*Problem description*. Write the records out again, keeping each line exactly as it is.

*Recorded data*.
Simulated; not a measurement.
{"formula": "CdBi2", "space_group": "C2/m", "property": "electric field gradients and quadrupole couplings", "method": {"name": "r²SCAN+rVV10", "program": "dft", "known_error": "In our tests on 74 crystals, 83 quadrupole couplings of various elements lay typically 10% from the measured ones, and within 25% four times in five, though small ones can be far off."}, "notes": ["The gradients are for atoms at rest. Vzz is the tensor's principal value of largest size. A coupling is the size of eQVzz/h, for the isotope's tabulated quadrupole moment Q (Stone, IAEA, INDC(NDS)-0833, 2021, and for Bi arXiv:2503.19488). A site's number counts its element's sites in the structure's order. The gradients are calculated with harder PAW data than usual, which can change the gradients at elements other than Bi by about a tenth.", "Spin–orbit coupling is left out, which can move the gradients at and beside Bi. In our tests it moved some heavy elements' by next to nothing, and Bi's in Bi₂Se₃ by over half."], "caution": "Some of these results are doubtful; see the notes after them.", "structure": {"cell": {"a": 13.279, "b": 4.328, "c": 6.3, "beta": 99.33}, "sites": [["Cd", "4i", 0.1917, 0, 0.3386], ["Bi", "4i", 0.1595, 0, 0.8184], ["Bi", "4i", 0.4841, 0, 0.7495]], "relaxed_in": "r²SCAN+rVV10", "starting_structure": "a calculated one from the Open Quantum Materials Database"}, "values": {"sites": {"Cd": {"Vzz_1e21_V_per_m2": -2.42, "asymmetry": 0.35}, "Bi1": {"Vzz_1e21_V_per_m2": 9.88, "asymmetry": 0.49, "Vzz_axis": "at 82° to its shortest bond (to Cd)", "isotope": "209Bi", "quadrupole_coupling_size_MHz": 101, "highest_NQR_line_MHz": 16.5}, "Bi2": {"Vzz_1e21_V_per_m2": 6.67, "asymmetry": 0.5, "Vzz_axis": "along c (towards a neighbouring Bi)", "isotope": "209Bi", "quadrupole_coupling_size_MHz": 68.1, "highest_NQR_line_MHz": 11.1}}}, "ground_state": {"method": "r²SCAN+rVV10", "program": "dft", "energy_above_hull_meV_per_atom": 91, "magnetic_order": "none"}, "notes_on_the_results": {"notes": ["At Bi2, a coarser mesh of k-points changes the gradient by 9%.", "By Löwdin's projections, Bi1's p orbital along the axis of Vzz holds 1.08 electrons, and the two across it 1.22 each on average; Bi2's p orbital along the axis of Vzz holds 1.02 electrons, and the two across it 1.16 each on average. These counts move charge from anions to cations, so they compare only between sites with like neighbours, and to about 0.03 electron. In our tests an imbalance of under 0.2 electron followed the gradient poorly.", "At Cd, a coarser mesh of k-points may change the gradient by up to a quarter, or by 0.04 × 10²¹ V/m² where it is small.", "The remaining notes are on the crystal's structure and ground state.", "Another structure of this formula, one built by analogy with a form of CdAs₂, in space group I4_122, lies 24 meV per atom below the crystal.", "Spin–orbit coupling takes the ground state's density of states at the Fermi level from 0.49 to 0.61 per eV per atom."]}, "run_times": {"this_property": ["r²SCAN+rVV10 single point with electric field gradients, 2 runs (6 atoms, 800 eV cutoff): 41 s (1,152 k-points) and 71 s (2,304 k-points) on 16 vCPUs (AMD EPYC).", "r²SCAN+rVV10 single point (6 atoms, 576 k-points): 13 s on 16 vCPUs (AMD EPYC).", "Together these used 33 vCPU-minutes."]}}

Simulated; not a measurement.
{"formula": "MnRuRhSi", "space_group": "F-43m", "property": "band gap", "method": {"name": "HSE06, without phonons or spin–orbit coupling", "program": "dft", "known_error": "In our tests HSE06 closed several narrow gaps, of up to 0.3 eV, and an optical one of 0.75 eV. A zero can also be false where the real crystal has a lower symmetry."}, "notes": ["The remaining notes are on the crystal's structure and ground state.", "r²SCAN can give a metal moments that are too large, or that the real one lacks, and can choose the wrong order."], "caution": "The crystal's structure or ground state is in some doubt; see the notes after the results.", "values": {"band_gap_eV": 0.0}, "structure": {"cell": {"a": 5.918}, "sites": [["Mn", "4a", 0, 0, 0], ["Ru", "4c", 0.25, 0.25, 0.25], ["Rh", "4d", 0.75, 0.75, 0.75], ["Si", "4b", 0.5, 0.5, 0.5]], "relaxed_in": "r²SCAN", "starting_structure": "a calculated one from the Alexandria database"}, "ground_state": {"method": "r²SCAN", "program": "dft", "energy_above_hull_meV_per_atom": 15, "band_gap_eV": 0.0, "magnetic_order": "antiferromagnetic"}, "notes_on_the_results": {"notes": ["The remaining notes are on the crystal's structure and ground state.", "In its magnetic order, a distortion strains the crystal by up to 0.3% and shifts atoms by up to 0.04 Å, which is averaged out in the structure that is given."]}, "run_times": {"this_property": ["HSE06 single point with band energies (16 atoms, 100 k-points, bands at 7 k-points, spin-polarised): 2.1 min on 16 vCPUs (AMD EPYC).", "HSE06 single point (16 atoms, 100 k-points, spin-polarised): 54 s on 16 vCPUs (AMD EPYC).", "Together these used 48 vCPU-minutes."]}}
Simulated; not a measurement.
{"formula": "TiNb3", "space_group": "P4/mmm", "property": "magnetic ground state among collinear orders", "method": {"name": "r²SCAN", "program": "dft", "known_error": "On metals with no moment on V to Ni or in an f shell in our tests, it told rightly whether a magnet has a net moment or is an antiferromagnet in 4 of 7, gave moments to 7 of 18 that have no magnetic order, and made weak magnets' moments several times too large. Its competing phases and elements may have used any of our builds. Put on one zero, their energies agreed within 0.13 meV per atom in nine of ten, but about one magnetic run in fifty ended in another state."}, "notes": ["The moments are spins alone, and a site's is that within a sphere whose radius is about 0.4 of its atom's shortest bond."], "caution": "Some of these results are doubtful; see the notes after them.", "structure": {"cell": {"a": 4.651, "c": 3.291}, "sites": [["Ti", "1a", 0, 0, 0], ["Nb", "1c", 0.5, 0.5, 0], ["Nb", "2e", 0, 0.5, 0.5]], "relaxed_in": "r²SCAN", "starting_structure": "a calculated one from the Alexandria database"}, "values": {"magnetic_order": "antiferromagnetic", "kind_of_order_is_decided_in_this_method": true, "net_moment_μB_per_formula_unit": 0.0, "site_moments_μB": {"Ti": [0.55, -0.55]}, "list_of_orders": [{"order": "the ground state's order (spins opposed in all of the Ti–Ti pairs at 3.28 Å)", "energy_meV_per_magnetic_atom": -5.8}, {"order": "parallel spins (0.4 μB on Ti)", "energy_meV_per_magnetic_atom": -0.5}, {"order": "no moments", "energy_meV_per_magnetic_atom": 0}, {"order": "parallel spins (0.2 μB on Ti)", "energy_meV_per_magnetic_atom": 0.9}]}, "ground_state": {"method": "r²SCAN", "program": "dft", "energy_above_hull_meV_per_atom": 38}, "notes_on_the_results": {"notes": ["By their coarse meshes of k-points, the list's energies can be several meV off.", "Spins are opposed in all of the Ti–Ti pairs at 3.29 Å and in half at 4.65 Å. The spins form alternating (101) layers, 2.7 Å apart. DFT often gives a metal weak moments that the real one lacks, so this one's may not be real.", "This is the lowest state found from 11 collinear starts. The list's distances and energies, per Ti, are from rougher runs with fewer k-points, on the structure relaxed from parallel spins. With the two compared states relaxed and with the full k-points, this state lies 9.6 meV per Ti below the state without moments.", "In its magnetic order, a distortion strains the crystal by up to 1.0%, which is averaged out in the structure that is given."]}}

*Answer to this problem*.
Simulated; not a measurement.
{"formula": "CdBi2", "space_group": "C2/m", "property": "electric field gradients and quadrupole couplings", "method": {"name": "r²SCAN+rVV10", "program": "dft", "known_error": "In our tests on 74 crystals, 83 quadrupole couplings of various elements lay typically 10% from the measured ones, and within 25% four times in five, though small ones can be far off."}, "notes": ["The gradients are for atoms at rest. Vzz is the tensor's principal value of largest size. A coupling is the size of eQVzz/h, for the isotope's tabulated quadrupole moment Q (Stone, IAEA, INDC(NDS)-0833, 2021, and for Bi arXiv:2503.19488). A site's number counts its element's sites in the structure's order. The gradients are calculated with harder PAW data than usual, which can change the gradients at elements other than Bi by about a tenth.", "Spin–orbit coupling is left out, which can move the gradients at and beside Bi. In our tests it moved some heavy elements' by next to nothing, and Bi's in Bi₂Se₃ by over half."], "caution": "Some of these results are doubtful; see the notes after them.", "structure": {"cell": {"a": 13.279, "b": 4.328, "c": 6.3, "beta": 99.33}, "sites": [["Cd", "4i", 0.1917, 0, 0.3386], ["Bi", "4i", 0.1595, 0, 0.8184], ["Bi", "4i", 0.4841, 0, 0.7495]], "relaxed_in": "r²SCAN+rVV10", "starting_structure": "a calculated one from the Open Quantum Materials Database"}, "values": {"sites": {"Cd": {"Vzz_1e21_V_per_m2": -2.42, "asymmetry": 0.35}, "Bi1": {"Vzz_1e21_V_per_m2": 9.88, "asymmetry": 0.49, "Vzz_axis": "at 82° to its shortest bond (to Cd)", "isotope": "209Bi", "quadrupole_coupling_size_MHz": 101, "highest_NQR_line_MHz": 16.5}, "Bi2": {"Vzz_1e21_V_per_m2": 6.67, "asymmetry": 0.5, "Vzz_axis": "along c (towards a neighbouring Bi)", "isotope": "209Bi", "quadrupole_coupling_size_MHz": 68.1, "highest_NQR_line_MHz": 11.1}}}, "ground_state": {"method": "r²SCAN+rVV10", "program": "dft", "energy_above_hull_meV_per_atom": 91, "magnetic_order": "none"}, "notes_on_the_results": {"notes": ["At Bi2, a coarser mesh of k-points changes the gradient by 9%.", "By Löwdin's projections, Bi1's p orbital along the axis of Vzz holds 1.08 electrons, and the two across it 1.22 each on average; Bi2's p orbital along the axis of Vzz holds 1.02 electrons, and the two across it 1.16 each on average. These counts move charge from anions to cations, so they compare only between sites with like neighbours, and to about 0.03 electron. In our tests an imbalance of under 0.2 electron followed the gradient poorly.", "At Cd, a coarser mesh of k-points may change the gradient by up to a quarter, or by 0.04 × 10²¹ V/m² where it is small.", "The remaining notes are on the crystal's structure and ground state.", "Another structure of this formula, one built by analogy with a form of CdAs₂, in space group I4_122, lies 24 meV per atom below the crystal.", "Spin–orbit coupling takes the ground state's density of states at the Fermi level from 0.49 to 0.61 per eV per atom."]}, "run_times": {"this_property": ["r²SCAN+rVV10 single point with electric field gradients, 2 runs (6 atoms, 800 eV cutoff): 41 s (1,152 k-points) and 71 s (2,304 k-points) on 16 vCPUs (AMD EPYC).", "r²SCAN+rVV10 single point (6 atoms, 576 k-points): 13 s on 16 vCPUs (AMD EPYC).", "Together these used 33 vCPU-minutes."]}}

Simulated; not a measurement.
{"formula": "MnRuRhSi", "space_group": "F-43m", "property": "band gap", "method": {"name": "HSE06, without phonons or spin–orbit coupling", "program": "dft", "known_error": "In our tests HSE06 closed several narrow gaps, of up to 0.3 eV, and an optical one of 0.75 eV. A zero can also be false where the real crystal has a lower symmetry."}, "notes": ["The remaining notes are on the crystal's structure and ground state.", "r²SCAN can give a metal moments that are too large, or that the real one lacks, and can choose the wrong order."], "caution": "The crystal's structure or ground state is in some doubt; see the notes after the results.", "values": {"band_gap_eV": 0.0}, "structure": {"cell": {"a": 5.918}, "sites": [["Mn", "4a", 0, 0, 0], ["Ru", "4c", 0.25, 0.25, 0.25], ["Rh", "4d", 0.75, 0.75, 0.75], ["Si", "4b", 0.5, 0.5, 0.5]], "relaxed_in": "r²SCAN", "starting_structure": "a calculated one from the Alexandria database"}, "ground_state": {"method": "r²SCAN", "program": "dft", "energy_above_hull_meV_per_atom": 15, "band_gap_eV": 0.0, "magnetic_order": "antiferromagnetic"}, "notes_on_the_results": {"notes": ["The remaining notes are on the crystal's structure and ground state.", "In its magnetic order, a distortion strains the crystal by up to 0.3% and shifts atoms by up to 0.04 Å, which is averaged out in the structure that is given."]}, "run_times": {"this_property": ["HSE06 single point with band energies (16 atoms, 100 k-points, bands at 7 k-points, spin-polarised): 2.1 min on 16 vCPUs (AMD EPYC).", "HSE06 single point (16 atoms, 100 k-points, spin-polarised): 54 s on 16 vCPUs (AMD EPYC).", "Together these used 48 vCPU-minutes."]}}
Simulated; not a measurement.
{"formula": "TiNb3", "space_group": "P4/mmm", "property": "magnetic ground state among collinear orders", "method": {"name": "r²SCAN", "program": "dft", "known_error": "On metals with no moment on V to Ni or in an f shell in our tests, it told rightly whether a magnet has a net moment or is an antiferromagnet in 4 of 7, gave moments to 7 of 18 that have no magnetic order, and made weak magnets' moments several times too large. Its competing phases and elements may have used any of our builds. Put on one zero, their energies agreed within 0.13 meV per atom in nine of ten, but about one magnetic run in fifty ended in another state."}, "notes": ["The moments are spins alone, and a site's is that within a sphere whose radius is about 0.4 of its atom's shortest bond."], "caution": "Some of these results are doubtful; see the notes after them.", "structure": {"cell": {"a": 4.651, "c": 3.291}, "sites": [["Ti", "1a", 0, 0, 0], ["Nb", "1c", 0.5, 0.5, 0], ["Nb", "2e", 0, 0.5, 0.5]], "relaxed_in": "r²SCAN", "starting_structure": "a calculated one from the Alexandria database"}, "values": {"magnetic_order": "antiferromagnetic", "kind_of_order_is_decided_in_this_method": true, "net_moment_μB_per_formula_unit": 0.0, "site_moments_μB": {"Ti": [0.55, -0.55]}, "list_of_orders": [{"order": "the ground state's order (spins opposed in all of the Ti–Ti pairs at 3.28 Å)", "energy_meV_per_magnetic_atom": -5.8}, {"order": "parallel spins (0.4 μB on Ti)", "energy_meV_per_magnetic_atom": -0.5}, {"order": "no moments", "energy_meV_per_magnetic_atom": 0}, {"order": "parallel spins (0.2 μB on Ti)", "energy_meV_per_magnetic_atom": 0.9}]}, "ground_state": {"method": "r²SCAN", "program": "dft", "energy_above_hull_meV_per_atom": 38}, "notes_on_the_results": {"notes": ["By their coarse meshes of k-points, the list's energies can be several meV off.", "Spins are opposed in all of the Ti–Ti pairs at 3.29 Å and in half at 4.65 Å. The spins form alternating (101) layers, 2.7 Å apart. DFT often gives a metal weak moments that the real one lacks, so this one's may not be real.", "This is the lowest state found from 11 collinear starts. The list's distances and energies, per Ti, are from rougher runs with fewer k-points, on the structure relaxed from parallel spins. With the two compared states relaxed and with the full k-points, this state lies 9.6 meV per Ti below the state without moments.", "In its magnetic order, a distortion strains the crystal by up to 1.0%, which is averaged out in the structure that is given."]}}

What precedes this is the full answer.